Your Views: Independent police auditor needed

Your Views: Independent police auditor needed

To the editor:

The Alexandria Human Rights Ordinance established the Alexandria Human Rights Commission in 1975. The commission comprises 14 members appointed by city council for three-year terms. The AHRC works to ensure, among other things, that Alexandrians are treated fairly and in accordance with applicable state and local laws and regulations.

Between the two of us, we served 11 years on the AHRC as liaisons to the economic opportunities commission, the commission for women, as well as executive committee member, first vice-chair and chair.

Annually, the AHRC meets with the Alexandria Police Department to discuss progress in addressing discrimination within the department, goals to support diversity and inclusion and to review data provided to analyze statistical disparities with minority groups or specific segments of the community.

The AHRC executive committee is the only civilian group that receives brief summaries prepared by APD of closed internal investigations involving past civilian complaints of unnecessary force, harassment, demanding language, hate crimes/biased policing and the use of excessive force.
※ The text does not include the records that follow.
Simulation summary

crystal  symmetry  case  functional  remark  result
MoSi2  -  step along [1-11] on the (110) surface, C11b structure, unreconstructed, one layer high, from the vicinal (2 1 -1) surface with terraces 5.9 Å wide, second lowest-energy edge termination in PBEsol at midway chemical potentials, whose least coordinated atom is Si with 5 neighbours, with 1 more Si atom per period than the crystal and its terraces would have, for the Mo atom with 8 neighbours within 3.13 Å  PBEsol  -  outward displacement from the bulk site (normal to the vicinal surface) -0.13 Å; mean change in its bond lengths from the bulk -1.4 %; centre of its occupied d states (relative to the Fermi level) -2.38 eV
Ir  Fm-3m  kink in the B step (close-packed, with a triangular microfacet) on the (111) surface, unreconstructed, from the vicinal (9 11 5) surface with kinks 6.8 Å apart and terraces 7.8 Å wide, mean over the Ir atoms with 9 neighbours within 3.25 Å  PBEsol  -  outward displacement from the bulk site (normal to the vicinal surface) -0.06 Å; mean change in its bond lengths from the bulk -1.2 %; centre of its occupied d states (relative to the Fermi level) -3.27 eV
WSi2  -  step along [1-11] on the (110) surface, C11b structure, unreconstructed, one layer high, from the vicinal (2 1 -1) surface with terraces 5.9 Å wide, third lowest-energy edge termination in PBEsol at midway chemical potentials, whose least coordinated atom is W with 5 neighbours, with 1 fewer Si atom per period than the crystal and its terraces would have, for the Si atom with 7 neighbours within 3.13 Å  PBEsol  -  outward displacement from the bulk site (normal to the vicinal surface) -0.02 Å; mean change in its bond lengths from the bulk -0.3 %
silicon carbide (SiC)  P63mc, No. 186  (10-10) surface plane, 4H polytype, 16.0 Å slab, relaxed in the 1×1 cell, cut between atomic planes 0.89 Å apart, with Si and C outermost on both sides, for the C atom 0.81 Å below the outermost atom  r2SCAN  -  outward displacement from the bulk site -0.05 Å; lateral displacement from the bulk site 0.02 Å; Bader charge -2.47 e; shortest C-Si distance 1.813 Å
hafnium dioxide (HfO2)  P21/c, No. 14  (-111) surface plane, baddeleyite structure, axes a < b < c, β = 100°, 15.7 Å slab, relaxed in the 1×1 cell, cut between atomic planes 0.67 Å apart, with O outermost on both sides, for the Hf atom 0.89 Å below the outermost atom  r2SCAN  -  outward displacement from the bulk site 0.00 Å; lateral displacement from the bulk site 0.06 Å; Bader charge 2.63 e; shortest Hf-O distance 1.97 Å
titanium disilicide (TiSi2)  Fddd, No. 70  (010) surface plane, C54 structure, axes b < a < c, 16.7 Å slab, relaxed in the 1×1 cell, cut between atomic planes 1.20 Å apart, with Ti and Si outermost on both sides, for the outermost Ti atom  r2SCAN  -  outward displacement from the bulk site -0.04 Å; lateral displacement from the bulk site 0.00 Å; Bader charge 1.15 e; shortest Ti-Si distance 2.444 Å
titanium mononitride (TiN)  Fm-3m, No. 225  close-packed B-type step (triangular microfacet) on the N-terminated (111) surface, stepped (221) surface, 8.6 Å terraces separated by unreconstructed monolayer-high steps, edge termination favored by PBEsol at the middle of the chemical potential range, least coordinated site N with 3 neighbors, 0.67 N atoms per period short of the bulk-plus-terrace count, evaluated for the N atom having 4 neighbors in a 2.53 Å radius  PBEsol  -  outward displacement from the bulk site (normal to the vicinal surface) -0.13 Å; mean change in its bond lengths from the bulk -3.9 %
TiAl3  I4/mmm  (110) surface, D022 structure, 16.2 Å slab, relaxed in the 1×1 cell, cut between atomic planes 1.35 Å apart, with Al outermost on one side and Ti and Al on the other, on the side cut with Al outermost, for the Ti atom 1.23 Å below the outermost atom  r2SCAN  may depend on the slab's thickness; r2SCAN probably overstates the clean faces' magnetism  outward displacement from the bulk site 0.03 Å; lateral displacement from the bulk site 0.00 Å; Bader charge 0.92 e; shortest Ti-Al distance 2.706 Å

The brief summaries the executive committee members receive are not comprehensive investigative reports nor are they publicly available.
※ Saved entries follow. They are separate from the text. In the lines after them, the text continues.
Simulation summary

According to DFT (LDA), the rock-salt polymorph of MgO (I4/mmm phase, (001) film, biaxial strain of +2%) (remark: not checked against measurements) has a strain energy E<sub>strain</sub> relative to the zero-stress cell of 15.5 meV per formula unit and a mean in-plane stress σ<sub>∥</sub> (tension positive) of 6.6 GPa.

According to rev-vdW-DF2, the reaction MoO2Cl2* + SiH3* → MoO2Cl* + SiH3Cl* on Si-terminated hexagonal MoSi2(10-11) (remark: further bonds break past the saddle) has a breaking Mo-Cl bond distance at the TS of 2.46 angstrom, a Cl···Si distance in the TS geometry (bond making) of 2.96 angstrom, an abs(ν<sub>imag</sub>) at the TS, rigid slab of 136 cm⁻¹, a q<sub>Bader</sub>(ads) at the TS of -2.33 e and a zero-point energy correction to the forward activation energy of 0.02 eV.

According to LAK ΔSCF on r²SCAN geometries, a Ga atom (neighbours O at 1.81, 1.83, 1.83 and 1.92 Å; nearest metal Zn at 3.24 Å; 2.41 Å from the defect) at interstitial H (charge +1; as a hydroxyl; nearest metals Zn at 2.2 Å, Ga at 2.4 Å, In at 2.5 Å, In at 2.8 Å and In at 2.9 Å) in amorphous multicomponent oxide with In, Ga and Zn cations in a mole ratio of 5:1:3 (remark: not checked against measurements; a learned potential made the glass; without the cell's charged background, about 0.2 eV higher per unit of positive charge) has an E<sub>B</sub>(Ga 2p) − ⟨E<sub>B</sub>(Ga 2p, defect-free film)⟩ of -0.07 eV.

At the r²SCAN+rVV10 level, the reaction SiH4 → SiH3* + H* (opening one of the surface's Si-Si bonds) on dimerized Si(100)-(2×1) surface saturated with one Cl atom per dimer atom (cell footprint 1.18 nm²) (remark: this method missed its lab check on barriers) shows a barrier height measured from the adsorbed state of 2.27 eV and an E<sub>TS</sub> − E(separated reactants) of 2.14 eV.

According to r²SCAN+rVV10, rock-salt ZnO co-doped with 25 at.% Na and 25 at.% Ga (cation basis) (σ = 0, single SQS configuration, Zn<sub>24</sub>Na<sub>12</sub>Ga<sub>12</sub>O<sub>48</sub>) (remark: not checked against measurements) has an a-axis lattice parameter of 4.290 angstrom.

At the transition-state theory on r²SCAN+rVV10 level, one Kr atom in hydrogenated amorphous SiCN with 21 atomic percent hydrogen (simulated as Si<sub>46</sub>N<sub>32</sub>C<sub>26</sub>H<sub>28</sub>) (bottleneck in one cell, ring of 8 Si + 4 C + 4 N, center 1.57 Å from the closest atom of the pristine glass, closest contact d(Kr–H) = 2.20 Å) (remark: not checked against measurements; the glass is a bond-switching model; uncertain by an order of magnitude or more; a real film may be far more permeable) shows a log₁₀ gas permeability in mol·m/(m²·s·Pa), that cell, dilute limit, 25 °C of -60.1, a log₁₀ gas permeability in mol·m/(m²·s·Pa), that cell, dilute limit, 200 °C of -43.2 and a log₁₀ gas permeability in mol·m/(m²·s·Pa), that cell, dilute limit, 400 °C of -34.7.

At the r²SCAN ΔSCF level, a Ga atom (with a share of the trapped electrons; neighbours O at 1.84, 1.88 and 1.89 Å; nearest metal Zn at 2.56 Å; 1.67 Å from the defect) at an O vacancy holding one H (charge -1; as H on metal; the missing O was bonded to 1 Ga and 2 Zn; nearest metals Zn at 1.3 Å, Zn at 1.6 Å, Ga at 1.7 Å, In at 3.1 Å and Zn at 3.5 Å) in amorphous InGaZnO4 of low density (5.24 g/cm³) (remark: not checked against measurements; a learned potential made the glass; metals trap two of the electrons, and in HSE06 such forms are almost never as stable as charge +1; without the cell's charged background, about 0.2 eV higher per unit of positive charge) shows an E<sub>B</sub>(Ga 2p) − ⟨E<sub>B</sub>(Ga 2p, defect-free film)⟩ of -0.77 eV.

According to optB88-vdW//rev-vdW-DF2, H2 adsorbed on Ru(0001) precovered with 1.3 cymene per nm² (1.59 nm² cell, cymene: p-cymene) (remark: the same calculation in rev-vdW-DF2 missed its lab check on clean surfaces; an adsorbed state may be short-lived) has an E<sub>ads</sub> (negative if bound) of -0.35 eV.

At the PBE0-D3(BJ)//ωB97X-D3(BJ) level, CF<sub>3</sub>⁻ formation via Al atom loss upon electron attachment to gas-phase Al(CF<sub>3</sub>) (remark: not checked against measurements) shows a thermochemical onset at 0 K of 1.35 eV.

At the harmonic transition-state theory on rev-vdW-DF2 level, cyclo[C(CHCH<sub>2</sub>)CHCHCHCHCH]_ad + O_ad → cyclo[C(CHCH)CHCHCHCHCH]_ad + OH_ad on the (110) surface of Mo (remark: this method missed its lab check on barriers) shows a common logarithm of the rate constant of the forward reaction in s⁻¹ per site, at 200 °C and unit coverages of -0.3, a common logarithm of the rate constant of the forward reaction in s⁻¹ per site, at 300 °C and unit coverages of 2.0, a common logarithm of the rate constant of the forward reaction in s⁻¹ per site, at 400 °C and unit coverages of 3.7 and a log₁₀(k_−1/s⁻¹), reverse step, per site with θ = 1 for each reacting adsorbate, T = 300 °C of 8.9.

According to DFT (r2SCAN), an extra Ge atom in amorphous Al2O3 (charge +2, mean over cells' lowest sites) (remark: a learned potential made the glass) has a q<sub>Bader</sub>(Ge) of 1.31 e and a total magnetization of 0 Bohr magnetons.

At the transition-state theory on rev-vdW-DF2//r²SCAN+rVV10 level, the reaction [S]* + AlMe2(OiPr) → Me* + [S]AlMe(OiPr)* (AlMe2(OiPr) = isopropoxodimethylaluminium) at a full inhibitor layer of butanethiol (bound by BuSH → C4H9* + S* + ½ H2; 2.7 per nm²) on bare W(110) (1.48 nm² cell, gas at 10 Pa) (remark: not checked against measurements; an unconfirmed saddle; with estimated vibrations) shows a log10[k(250 °C)/s⁻¹] for the adsorbed precursor state reacting of 4.4.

In fact, these reports are given at the beginning of a meeting and collected at the end. This prevents committee members from conducting thoughtful analysis, obtaining input from the entire commission or community, and conducting trend analysis to make informed recommendations. 

In order to engage in sufficient civilian police oversight, we urge city council to hire a professional independent police auditor who works with the Community Police Review Board established by Resolution 2950 on June 9.

An independent police auditor, and collaborating review board, must be independent of law enforcement, have sufficient resources and funding to support its operations and have access to police files and data to make informed recommendations to law enforcement, city council and the Alexandria community.

As commissioners, we advocated for more data transparency with APD and the public. Specifically, we advocated for the passage of an ordinance that would require APD to collect and report all interactions between police officers and civilians, including referrals to the police within Alexandria City Public Schools.

The ordinance has not been included on the city council docket; however, we believe there is a continued need for the collection and report of disaggregated data based on race of traffic stops, use of force, civilian complaints and stop-and-frisk searches.

We believe it is necessary to have this data to advocate for policy, assess policing practices in Alexandria and to address any trends that reveal biased policing practices.